Japan outperformance: One in the eye for passive investment?

Japan-Tokyo-Street-Cityscape-700x450.jpg

The performance of Japanese funds demonstrates the merits of active management and can be seen as “one in the eye” for the passive investing argument, according to Premier multi-asset manager Simon Evan-Cook.

Premier’s latest State of the Universe sector review shows that the average investor in Japan funds has outperformed a tracker by 11.1 per cent over the past five years.

Over this period, active managers have navigated Japan’s economic stagnation, the global financial crisis, 2011’s earthquake, tsunami and nuclear crisis, the impact of the severe Thai floods and five different prime ministers.

The five-year weighted return for the Japan sector, which looks at outcome seen by the average investor rather than the average fund, stands at 34.5 per cent – outperforming the 23.4 per cent experienced by trackers, represented by L&G Japan Index.

The average fund in the space also has outperformed the passive option with a five-year return of 33.3 per cent being reported for the IMA Japan sector.

Evan-Cook says: “Investors in this sector have done very well. But then the managers have done OK too, as shown by the performance of the conventional sector average. This is well ahead of the benchmark, and fully 9.9 per cent ahead of the tracker over the past five years (after annual management charges).

“Fund holders have done themselves a further favour by backing outperforming managers, meaning they are collectively 11.1 per cent better off than if they’d gone for the tracker.
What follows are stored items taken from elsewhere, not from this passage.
Relaxed structures: MgRuNi2C

In MgRuNi2C, one Ru atom in 6 was replaced by Fe or Co. All runs used one cell of 30 atoms, in which the atoms and the lattice relaxed.

MgRuNi2C (P4/mmm), relaxed in r2SCAN+rVV10:
{"group": "P4/mmm", "cell": {"a": 3.797, "c": 3.968}, "sites": [["C", "1d", 0.5, 0.5, 0.5], ["Mg", "1a", 0, 0, 0], ["Ni", "2e", 0, 0.5, 0.5], ["Ru", "1c", 0.5, 0.5, 0]]}

Fe substituting for Ru in MgRuNi2C (P4/mmm), 1 in 6, spin-polarized, relaxed in r2SCAN:
{"group": "C2/m", "cell": {"a": 10.976, "b": 7.627, "c": 8.76, "beta": 110.18}, "sites": [["C", "4i", 0.0798, 0.5, 0.8399], ["C", "4i", 0.0837, 0, 0.833], ["C", "4i", 0.2487, 0.5, 0.5021], ["Fe", "2b", 0, 0.5, 0], ["Mg", "4h", 0, 0.2498, 0.5], ["Mg", "8j", 0.169, 0.2476, 0.1682], ["Ni", "4f", 0.25, 0.25, 0.5], ["Ni", "4i", 0.0839, 0.5, 0.3312], ["Ni", "4i", 0.084, 0, 0.3325], ["Ni", "4i", 0.2486, 0.5, 0.0008], ["Ni", "8j", 0.0824, 0.2511, 0.8347], ["Ru", "2a", 0, 0, 0], ["Ru", "4i", 0.1637, 0.5, 0.669], ["Ru", "4i", 0.166, 0, 0.6651]]}

Fe substituting for Ru in MgRuNi2C (P4/mmm), 1 in 6, spin-polarized, relaxed in PBEsol:
{"group": "C2/m", "cell": {"a": 10.908, "b": 7.587, "c": 8.709, "beta": 110.1}, "sites": [["C", "4i", 0.079, 0.5, 0.8421], ["C", "4i", 0.0837, 0, 0.8328], ["C", "4i", 0.2483, 0.5, 0.5029], ["Fe", "2b", 0, 0.5, 0], ["Mg", "4h", 0, 0.2509, 0.5], ["Mg", "8j", 0.1661, 0.252, 0.1652], ["Ni", "4f", 0.25, 0.25, 0.5], ["Ni", "4i", 0.0839, 0.5, 0.331], ["Ni", "4i", 0.0841, 0, 0.3323], ["Ni", "4i", 0.2486, 0.5, 0.0013], ["Ni", "8j", 0.082, 0.2511, 0.835], ["Ru", "2a", 0, 0, 0], ["Ru", "4i", 0.165, 0.5, 0.6707], ["Ru", "4i", 0.1659, 0, 0.6648]]}

Fe substituting for Ru in MgRuNi2C (P4/mmm), 1 in 6, spin-polarized, relaxed in r2SCAN+rVV10:
{"group": "C2/m", "cell": {"a": 10.95, "b": 7.605, "c": 8.743, "beta": 110.23}, "sites": [["C", "4i", 0.0798, 0.5, 0.84], ["C", "4i", 0.0837, 0, 0.8329], ["C", "4i", 0.2487, 0.5, 0.5022], ["Fe", "2b", 0, 0.5, 0], ["Mg", "4h", 0, 0.2499, 0.5], ["Mg", "8j", 0.1689, 0.2478, 0.1681], ["Ni", "4f", 0.25, 0.25, 0.5], ["Ni", "4i", 0.0839, 0.5, 0.3311], ["Ni", "4i", 0.084, 0, 0.3324], ["Ni", "4i", 0.2486, 0.5, 0.0008], ["Ni", "8j", 0.0823, 0.2511, 0.8347], ["Ru", "2a", 0, 0, 0], ["Ru", "4i", 0.1637, 0.5, 0.6691], ["Ru", "4i", 0.1659, 0, 0.665]]}

Co substituting for Ru in MgRuNi2C (P4/mmm), 1 in 6, relaxed in r2SCAN:
{"group": "C2/m", "cell": {"a": 10.942, "b": 7.614, "c": 8.737, "beta": 110.08}, "sites": [["C", "4i", 0.079, 0.5, 0.842], ["C", "4i", 0.0835, 0, 0.8325], ["C", "4i", 0.2484, 0.5, 0.5033], ["Co", "2b", 0, 0.5, 0], ["Mg", "4h", 0, 0.251, 0.5], ["Mg", "8j", 0.1664, 0.2521, 0.1654], ["Ni", "4f", 0.25, 0.25, 0.5], ["Ni", "4i", 0.0841, 0.5, 0.3304], ["Ni", "4i", 0.0844, 0, 0.3318], ["Ni", "4i", 0.2485, 0.5, 0.0012], ["Ni", "8j", 0.0821, 0.2515, 0.8356], ["Ru", "2a", 0, 0, 0], ["Ru", "4i", 0.1644, 0.5, 0.6713], ["Ru", "4i", 0.1655, 0, 0.6643]]}

Co substituting for Ru in MgRuNi2C (P4/mmm), 1 in 6, relaxed in PBEsol:
{"group": "C2/m", "cell": {"a": 10.905, "b": 7.589, "c": 8.707, "beta": 110.07}, "sites": [["C", "4i", 0.0791, 0.5, 0.8417], ["C", "4i", 0.0835, 0, 0.8326], ["C", "4i", 0.2485, 0.5, 0.5031], ["Co", "2b", 0, 0.5, 0], ["Mg", "4h", 0, 0.2511, 0.5], ["Mg", "8j", 0.1659, 0.2526, 0.1652], ["Ni", "4f", 0.25, 0.25, 0.5], ["Ni", "4i", 0.0839, 0.5, 0.3309], ["Ni", "4i", 0.0843, 0, 0.3319], ["Ni", "4i", 0.2488, 0.5, 0.001], ["Ni", "8j", 0.0825, 0.2513, 0.8353], ["Ru", "2a", 0, 0, 0], ["Ru", "4i", 0.1648, 0.5, 0.6715], ["Ru", "4i", 0.1655, 0, 0.6643]]}

Co substituting for Ru in MgRuNi2C (P4/mmm), 1 in 6, relaxed in r2SCAN+rVV10:
{"group": "C2/m", "cell": {"a": 10.918, "b": 7.592, "c": 8.72, "beta": 110.14}, "sites": [["C", "4i", 0.0789, 0.5, 0.842], ["C", "4i", 0.0835, 0, 0.8325], ["C", "4i", 0.2484, 0.5, 0.5033], ["Co", "2b", 0, 0.5, 0], ["Mg", "4h", 0, 0.251, 0.5], ["Mg", "8j", 0.1663, 0.2522, 0.1653], ["Ni", "4f", 0.25, 0.25, 0.5], ["Ni", "4i", 0.0841, 0.5, 0.3304], ["Ni", "4i", 0.0844, 0, 0.3318], ["Ni", "4i", 0.2486, 0.5, 0.0012], ["Ni", "8j", 0.0821, 0.2515, 0.8356], ["Ru", "2a", 0, 0, 0], ["Ru", "4i", 0.1644, 0.5, 0.6714], ["Ru", "4i", 0.1655, 0, 0.6643]]}

Co substituting for Ru in MgRuNi2C (P4/mmm), 1 in 6, relaxed in HSE06:
{"group": "C2/m", "cell": {"a": 10.874, "b": 7.65, "c": 8.625, "beta": 108.97}, "sites": [["C", "4i", 0.0794, 0.5, 0.841], ["C", "4i", 0.0833, 0, 0.8326], ["C", "4i", 0.2487, 0.5, 0.503], ["Co", "2b", 0, 0.5, 0], ["Mg", "4h", 0, 0.2504, 0.5], ["Mg", "8j", 0.167, 0.2511, 0.1658], ["Ni", "4f", 0.25, 0.25, 0.5], ["Ni", "4i", 0.0844, 0.5, 0.3293], ["Ni", "4i", 0.0845, 0, 0.3319], ["Ni", "4i", 0.248, 0.5, 0.0017], ["Ni", "8j", 0.0814, 0.2516, 0.8359], ["Ru", "2a", 0, 0, 0], ["Ru", "4i", 0.1634, 0.5, 0.6706], ["Ru", "4i", 0.1657, 0, 0.6645]]}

Whichever way you look at it, this is one in the eye for the passive case – so don’t expect to see it appearing in any active-bashing quantitative studies any time soon.”
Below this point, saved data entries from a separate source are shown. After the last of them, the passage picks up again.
Relaxed point defects in Cu2CdGeSeS3 (Cm)

Each is one defect in a periodic cell, named by the atoms that it adds and removes. Nearby atoms may have rearranged, and its site needn't be the most stable one. Unless it was free, the lattice is the bulk crystal's, which may come from another functional.

Ge in place of one Cu atom (Cd6Cu11Ge7S18Se6, charge +3), loosely relaxed in r2SCAN:
48
Lattice="3.8936 -7.8618 -5.3063 3.9785 -7.8618 5.3197 -7.8722 -7.8618 -0.0134" pbc="T T T"
S 1.894 -9.648 -4.163
S -2.014 -13.613 -4.142
Cd 1.951 -11.816 -2.784
Cd -1.943 -15.864 -2.714
Ge -2.058 -11.714 -2.702
Ge 1.926 -7.949 -2.702
Se -0.161 -19.586 -1.299
S 0.139 -15.735 -1.317
S -3.821 -11.807 -1.336
Se -0.2 -11.797 -1.261
S 4.054 -11.769 -1.336
Se -4.11 -7.887 -1.276
S 0.147 -7.854 -1.343
Se -0.177 -3.927 -1.269
Se 3.726 -15.724 -1.243
Se 3.769 -7.846 -1.248
Ge 0.008 -21.654 -0.07
Cu 3.943 -17.811 0
Cu 0.043 -13.867 -0.001
Cu -3.922 -13.645 -0.005
Cu 3.958 -13.622 -0.044
Cu -3.929 -9.96 -0.012
Cu 3.928 -9.935 -0.002
Cu 0.022 -9.715 0.002
Cu -0.02 -6.018 0.001
Cu -3.938 -5.834 -0.035
Cu -0.028 -1.877 0.01
Cu 0.013 -17.546 0.068
S -2.017 -17.455 1.139
S -1.971 -13.909 1.128
S 5.899 -13.912 1.133
S 1.993 -13.567 1.149
S -5.917 -10.064 1.114
S 1.964 -10.032 1.149
S -1.992 -9.626 1.128
S -2.005 -6.091 1.148
S 1.952 -5.754 1.131
S 1.97 -17.882 1.151
Ge -1.904 -15.67 2.508
Cd 2.039 -15.712 2.525
Cd -1.77 -11.759 2.461
Cd 1.907 -7.902 2.496
Ge 1.839 -3.987 2.497
Cd -1.924 -19.545 2.576
Ge 1.948 -11.801 2.567
Ge -2.001 -7.864 2.555
S -3.783 -15.742 3.992
S 0.204 -11.806 4.005

Ge in place of one Cu atom (Cd6Cu11Ge7S18Se6, charge +1), loosely relaxed in r2SCAN:
48
Lattice="3.8936 -7.8618 -5.3063 3.9785 -7.8618 5.3197 -7.8722 -7.8618 -0.0134" pbc="T T T"
S 1.923 -9.571 -4.172
S -1.753 -13.51 -4.074
Cd 1.959 -11.767 -2.829
Cd -1.929 -15.725 -2.744
Ge -1.956 -11.715 -2.716
Ge 1.81 -7.853 -2.702
S -3.766 -11.777 -1.367
S 4.048 -11.778 -1.354
Se -0.166 -19.703 -1.262
S 0.153 -15.748 -1.315
Se 3.76 -15.72 -1.289
Se -4.152 -7.861 -1.278
S 0.095 -7.909 -1.26
Se 3.734 -7.823 -1.304
Se -0.133 -11.747 -1.229
Se -0.222 -3.926 -1.223
Cu -3.915 -13.631 -0.057
Cu 3.762 -13.636 -0.096
Cu -3.784 -5.769 -0.088
Cu 3.972 -17.788 0.003
Cu 0.068 -17.607 0.001
Cu -0.031 -13.87 -0.037
Cu -3.925 -9.944 -0.016
Cu 3.98 -9.917 -0.034
Cu 0.044 -6.023 -0.004
Cu 0.04 -1.852 0.032
Ge -0.054 -21.922 0.137
Cu -0.01 -9.73 0.097
S -1.936 -17.532 1.077
S -1.996 -13.949 1.109
S 1.999 -10.052 1.111
S 1.988 -5.692 1.117
S 2.001 -17.844 1.158
S 1.864 -13.578 1.173
S -5.886 -10.012 1.17
S -2.013 -9.655 1.182
S -1.92 -6.092 1.153
S 5.514 -13.86 1.332
Cd 1.924 -7.881 2.406
Ge -1.939 -15.752 2.451
Cd -1.863 -11.831 2.509
Ge 1.907 -3.957 2.549
Cd -1.94 -19.547 2.631
Cd 2.017 -15.701 2.57
Ge 1.946 -11.788 2.553
Ge -1.999 -7.865 2.557
S -3.779 -15.932 3.736
S 0.19 -11.762 3.969

Ge in place of one Cu atom (Cd6Cu11Ge7S18Se6, charge +2, atomic moments summing to 0.8 μB), loosely relaxed in r2SCAN:
48
Lattice="3.8936 -7.8618 -5.3063 3.9785 -7.8618 5.3197 -7.8722 -7.8618 -0.0134" pbc="T T T"
S 1.898 -9.631 -4.16
S -1.857 -13.568 -4.059
Cd 1.962 -11.799 -2.787
Cd -1.944 -15.815 -2.715
Ge -2.011 -11.716 -2.695
Ge 1.881 -7.912 -2.708
Se -0.159 -19.554 -1.344
S 0.151 -15.719 -1.319
Se 3.74 -15.732 -1.265
S -3.793 -11.8 -1.334
S 4.061 -11.783 -1.335
Se -4.129 -7.873 -1.275
S 0.122 -7.875 -1.323
Se 3.748 -7.844 -1.261
Se -0.19 -3.947 -1.253
Se -0.165 -11.769 -1.234
Cu -3.879 -5.799 -0.051
Ge 0.002 -21.708 -0.021
Cu 3.949 -17.805 0.005
Cu 0.026 -17.546 0.034
Cu 0.017 -13.863 -0.005
Cu -3.92 -13.646 -0.01
Cu 3.868 -13.645 -0.047
Cu -3.934 -9.949 -0.011
Cu 3.95 -9.936 -0.009
Cu 0.025 -9.707 0.031
Cu 0.006 -6.033 0
Cu -0.025 -1.886 0.006
S 1.973 -17.876 1.15
S -1.98 -17.502 1.119
S -1.98 -13.945 1.125
S -5.928 -10.029 1.117
S 1.98 -10.043 1.139
S -1.993 -9.623 1.132
S -1.966 -6.084 1.15
S 1.96 -5.717 1.127
S 5.723 -13.914 1.225
S 1.935 -13.575 1.172
Ge -1.932 -15.724 2.496
Cd 2.023 -15.721 2.541
Cd -1.805 -11.785 2.452
Cd 1.921 -7.886 2.458
Ge 1.871 -3.951 2.51
Cd -1.922 -19.57 2.6
Ge 1.948 -11.796 2.569
Ge -1.999 -7.86 2.55
S -3.785 -15.858 3.864
S 0.19 -11.785 3.983

Ge in place of one Cd atom (Cd5Cu12Ge7S18Se6, charge +2), loosely relaxed in r2SCAN:
48
Lattice="3.8936 -7.8618 -5.3063 3.9785 -7.8618 5.3197 -7.8722 -7.8618 -0.0134" pbc="T T T"
S 1.908 -9.652 -4.197
S -2.026 -13.744 -4.075
Ge -1.943 -15.73 -2.751
Cd 1.986 -11.805 -2.801
Ge 1.915 -7.866 -2.833
Ge -2.052 -11.792 -2.685
S 0.005 -15.726 -1.385
Se -0.138 -19.651 -1.252
Se 3.67 -15.72 -1.255
S -3.834 -11.79 -1.315
Se -0.165 -11.79 -1.268
S 4.064 -11.795 -1.326
Se -4.103 -7.87 -1.316
S 0.218 -7.871 -1.339
Se 3.909 -7.852 -1.35
Se -0.178 -3.936 -1.265
Cu 0.063 -21.748 0.005
Cu 3.917 -17.813 -0.005
Cu -0.013 -17.563 -0.013
Cu 0.015 -13.893 -0.018
Cu -3.924 -13.667 -0.012
Cu 3.953 -13.65 0.002
Cu -3.995 -9.914 0.009
Cu 3.935 -9.93 -0.005
Cu 0.01 -9.722 -0.003
Cu 0.018 -6.024 -0.009
Cu -3.985 -5.823 -0.004
Cu 0.04 -1.858 0
S 1.938 -17.939 1.146
S -1.994 -17.503 1.149
S -1.978 -13.959 1.145
S 5.918 -13.938 1.129
S 1.961 -13.576 1.149
S 1.956 -10.001 1.15
S -2.001 -9.654 1.115
S -1.995 -6.089 1.108
S 1.957 -5.654 1.14
S -5.926 -9.847 1.224
Cd -1.928 -19.656 2.521
Cd 2.069 -15.742 2.53
Cd -1.886 -11.805 2.509
Ge -2.012 -7.869 2.486
Ge -1.999 -15.731 2.551
Ge 1.937 -11.789 2.565
Cd 1.979 -7.845 2.552
Ge 1.96 -3.938 2.628
S -3.77 -15.726 3.948
S 0.171 -11.808 3.987

Ge in place of one Cd atom (Cd5Cu12Ge7S18Se6, charge +1, atomic moments summing to 0.8 μB), relaxed in r2SCAN:
48
Lattice="3.8936 -7.8618 -5.3063 3.9785 -7.8618 5.3197 -7.8722 -7.8618 -0.0134" pbc="T T T"
S 1.912 -9.651 -4.177
S -2.028 -13.539 -4.14
Ge -1.93 -15.728 -2.885
Cd 1.975 -11.805 -2.783
Ge 1.922 -7.87 -2.795
Ge -2.048 -11.734 -2.733
S 0.041 -15.731 -1.363
Se -0.171 -19.656 -1.27
Se 3.7 -15.719 -1.262
S -3.815 -11.792 -1.336
Se -0.187 -11.78 -1.269
S 4.067 -11.809 -1.328
Se -4.117 -7.858 -1.269
S 0.191 -7.872 -1.342
Se 3.885 -7.865 -1.34
Se -0.193 -3.938 -1.267
Cu 0.045 -21.731 0.004
Cu 3.928 -17.803 0.004
Cu -0.024 -17.568 -0.012
Cu -0.006 -13.893 -0.015
Cu -3.905 -13.674 -0.029
Cu 3.951 -13.655 0.007
Cu -3.974 -9.942 0.003
Cu 3.963 -9.934 -0.007
Cu 0.009 -9.718 0.003
Cu 0.013 -6.025 -0.007
Cu -3.956 -5.782 -0.004
Cu 0.036 -1.87 0.012
S 1.937 -17.847 1.148
S 5.91 -13.947 1.146
S 1.947 -13.568 1.145
S 1.968 -10.013 1.142
S -2 -9.644 1.131
S -1.989 -6.091 1.128
S 1.967 -5.744 1.139
S -1.987 -17.505 1.172
S -1.979 -13.958 1.164
S -5.924 -10.045 1.178
Cd -1.928 -19.667 2.537
Cd -1.907 -11.796 2.523
Ge -2.023 -7.866 2.525
Ge -1.994 -15.73 2.574
Cd 2.04 -15.7 2.555
Ge 1.935 -11.792 2.555
Cd 2.005 -7.89 2.565
Ge 1.946 -4.001 2.588
S -3.758 -15.73 3.98
S 0.175 -11.786 3.975

Cd in place of one Cu atom (Cd13Cu23Ge12S36Se12, charge +1), relaxed in r2SCAN:
96
Lattice="-11.8507 0 -5.3331 -0.0849 7.8618 -10.626 -0.0849 -7.8618 -10.626" pbc="T T T"
Cd -9.987 -0.09 -23.979
S -7.886 -0.001 -22.58
Se -4.293 -0.011 -22.529
Cu -11.965 -2.078 -21.282
Cu -8.009 -1.865 -21.27
Cu -8.051 1.847 -21.264
S -6.07 -2.163 -20.107
S -10.008 -1.749 -20.149
S -10.029 1.773 -20.124
S -6.11 2.157 -20.108
Cd -9.869 -3.92 -18.841
Ge -10.038 0.006 -18.71
Cd -6.053 -0.005 -18.739
Ge -2.204 -0.047 -18.653
Cd -9.971 3.923 -18.744
S -7.857 -3.925 -17.3
S -11.814 0.025 -17.317
S -3.965 -0.015 -17.267
S -7.884 3.932 -17.293
Se -4.242 -3.936 -17.215
Se -8.198 0.002 -17.214
Se -0.333 0.013 -17.202
Se -4.295 3.921 -17.184
Cd -11.931 -5.973 -16.028
Cu -7.907 -5.786 -15.999
Cu -7.978 -2.078 -15.962
Cu -4.083 -1.865 -15.952
Cu -11.914 1.844 -15.954
Cu -7.99 2.083 -15.959
Cu -7.999 5.771 -15.953
Cu -11.903 -1.768 -15.932
Cu -4.072 1.833 -15.942
Cu -0.13 2.081 -15.932
S -5.994 -6.091 -14.806
S -9.959 -2.161 -14.812
S -2.118 -2.153 -14.827
S -6.045 -1.78 -14.787
S -6.049 1.765 -14.797
S -2.118 2.149 -14.8
S -9.969 2.156 -14.808
S -9.984 5.691 -14.805
S -6.052 6.091 -14.797
S -9.796 -5.728 -14.685
Ge -9.969 -3.884 -13.352
Cd -5.99 -3.937 -13.434
Ge -2.173 -3.921 -13.435
Cd -9.917 0.009 -13.428
Ge -6.061 -0.002 -13.383
Cd -2.064 -0.003 -13.425
Ge -9.996 3.915 -13.389
Cd -5.988 3.924 -13.431
Ge -2.139 3.917 -13.388
S -11.755 -3.944 -11.982
S -3.887 -3.923 -11.972
Se -0.238 -3.732 -12.041
S -7.826 0.003 -11.979
S -11.765 3.935 -11.987
S -3.897 3.923 -11.975
Se -8.12 -3.924 -11.888
Se -4.207 -0.003 -11.901
Se -8.14 3.931 -11.913
Se -0.282 3.899 -11.908
Cu -4.084 -5.779 -10.677
Cu -11.869 -2.093 -10.652
Cu -7.912 -1.845 -10.652
Cu -7.924 1.854 -10.651
Cu -11.859 2.067 -10.682
Cu -3.994 -2.077 -10.634
Cu -3.997 2.072 -10.643
Cu -4.012 5.763 -10.639
Cu -0.099 5.931 -10.612
S -5.977 -2.155 -9.485
S -9.901 -1.793 -9.525
S -2.047 -1.765 -9.476
S -9.922 1.758 -9.518
S -2.051 1.769 -9.486
S -5.982 2.154 -9.491
S -2.069 6.088 -9.483
S -2.23 -6.06 -9.361
Ge -6.035 -3.927 -8.075
Ge -9.904 -0.029 -8.137
Cd -5.941 0.004 -8.118
Ge -2.08 0.01 -8.065
Ge -5.997 3.923 -8.08
Cd -2.004 3.914 -8.106
Cd -2.045 -3.846 -8.019
S -11.751 -0.192 -6.815
S -3.85 -0.008 -6.666
Se -8.105 -0.008 -6.595
Se -0.224 -0.016 -6.587
Cu -3.994 -1.851 -5.328
Cu -3.936 1.84 -5.345
S -2.024 -2.194 -4.208
S -1.987 2.159 -4.192
Cd -2.056 -0.03 -2.889
Ge -5.975 -0.001 -2.767

One Cu vacancy (Cd12Cu23Ge12S36Se12, charge -1), relaxed in r2SCAN:
95
Lattice="-11.8507 0 -5.3331 -0.0849 7.8618 -10.626 -0.0849 -7.8618 -10.626" pbc="T T T"
Cd -10.047 0.088 -24.118
S -7.946 -0.005 -22.624
Se -4.297 0.012 -22.53
Cu -11.961 -2.081 -21.272
Cu -8.051 -1.847 -21.273
Cu -8.04 1.834 -21.269
Cu -11.969 2.074 -21.302
S -6.087 -2.149 -20.124
S -10.019 -1.804 -20.092
S -10.029 1.757 -20.119
S -6.089 2.162 -20.109
Cd -10.052 -3.965 -18.674
Ge -10.048 -0.017 -18.707
Cd -6.028 0.004 -18.735
Ge -2.189 0.026 -18.711
Cd -9.973 3.919 -18.744
S -7.886 -3.932 -17.296
S -11.808 -0.022 -17.291
S -3.946 -0.007 -17.274
S -7.871 3.937 -17.288
Se -4.266 -3.933 -17.216
Se -8.19 0 -17.224
Se -0.327 -0.011 -17.221
Se -4.226 3.939 -17.228
Cu -7.989 -2.09 -15.953
Cu -11.913 -1.937 -16.03
Cu -11.923 1.835 -15.962
Cu -4.044 1.859 -15.954
Cu -7.986 2.081 -15.956
Cu -7.99 5.794 -15.956
Cu -11.916 6.051 -16.006
Cu -8.025 -5.772 -15.923
Cu -4.047 -1.86 -15.945
S -6.045 -6.103 -14.809
S -10.014 -5.639 -14.836
S -2.099 -2.152 -14.785
S -9.973 -2.147 -14.795
S -6.036 -1.777 -14.797
S -6.033 1.774 -14.797
S -9.973 2.166 -14.801
S -2.094 2.166 -14.79
S -9.979 5.724 -14.806
S -6.032 6.085 -14.798
Ge -9.977 -3.947 -13.404
Cd -5.992 -3.948 -13.422
Cd -9.933 0.001 -13.429
Ge -6.061 -0.004 -13.385
Cd -2.051 0.005 -13.419
Cd -5.998 3.935 -13.417
Ge -2.124 3.944 -13.382
Ge -10.006 3.953 -13.399
Ge -2.096 -3.916 -13.349
S -11.759 -3.923 -11.996
S -3.903 -3.933 -11.978
S -7.827 -0.002 -11.977
S -11.768 3.929 -11.983
S -3.895 3.939 -11.972
Se -8.137 -3.929 -11.895
Se -4.21 -0.001 -11.895
Se -8.158 3.927 -11.903
Se -0.278 3.93 -11.888
Se -0.326 -4.061 -11.822
Cu -3.995 -5.776 -10.604
Cu -11.874 -2.087 -10.643
Cu -3.989 -2.091 -10.629
Cu -7.929 -1.853 -10.64
Cu -7.953 1.839 -10.635
Cu -11.88 2.086 -10.633
Cu -4.011 2.087 -10.636
Cu -4.001 5.794 -10.634
S -2.038 -6.139 -9.517
S -5.981 -2.157 -9.479
S -9.914 -1.789 -9.491
S -2.037 -1.792 -9.478
S -9.927 1.759 -9.481
S -2.06 1.764 -9.474
S -5.996 2.165 -9.485
S -2.049 6.084 -9.472
Cd -1.985 -4.013 -8.162
Ge -6.011 -3.931 -8.066
Ge -9.991 -0.022 -8.065
Cd -5.952 0.002 -8.099
Ge -2.08 -0.023 -8.07
Ge -6.04 3.943 -8.076
Cd -2.019 3.934 -8.105
S -3.846 0.003 -6.657
Se -8.111 0.008 -6.6
Se -0.237 0.007 -6.57
S -11.687 0.062 -6.649
Cu -3.954 -1.848 -5.319
Cu -3.958 1.85 -5.314
S -2.02 2.173 -4.152
S -2.01 -2.136 -4.15
Ge -5.984 -0.004 -2.755
Cd -1.909 0.03 -2.737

The manager notes a number of reasons why funds in the IMA Japan sector have managed to achieve their outperformance. This includes the fact that Japan was out-of-favour with investors for some time, meaning “an element of Darwinism has set in”.

“With senior management of asset managers sensing no chance of a rising tide to lift all boats, they have been scuttling the weaker offerings to ‘streamline’ their fund ranges,” he says.

“The strong, however, have stayed afloat. From a fund analyst’s anecdotal perspective, the result is a sector that contains a high proportion of well -managed, genuinely investable funds, the quality of which would see them clean up in a less competitive, but more popular sector (such as Global Emerging Markets).”

He also points that an evolution towards the value style among Japanese funds could have aided performance over recent years, as this tends to outperform a growth approach in most markets over the long term.

“Not only is the average fund holder well ahead of the tracker over five years, the average fund manager has excelled too. For UK investors, active management of Japanese equities has been worth paying for,” he concludes.

Evan-Cook highlights the GLG Japan CoreAlpha, Polar Capital Japan, Schroder Tokyo and Morant Wright Japan funds as products that have stood out for their consistent outperformance.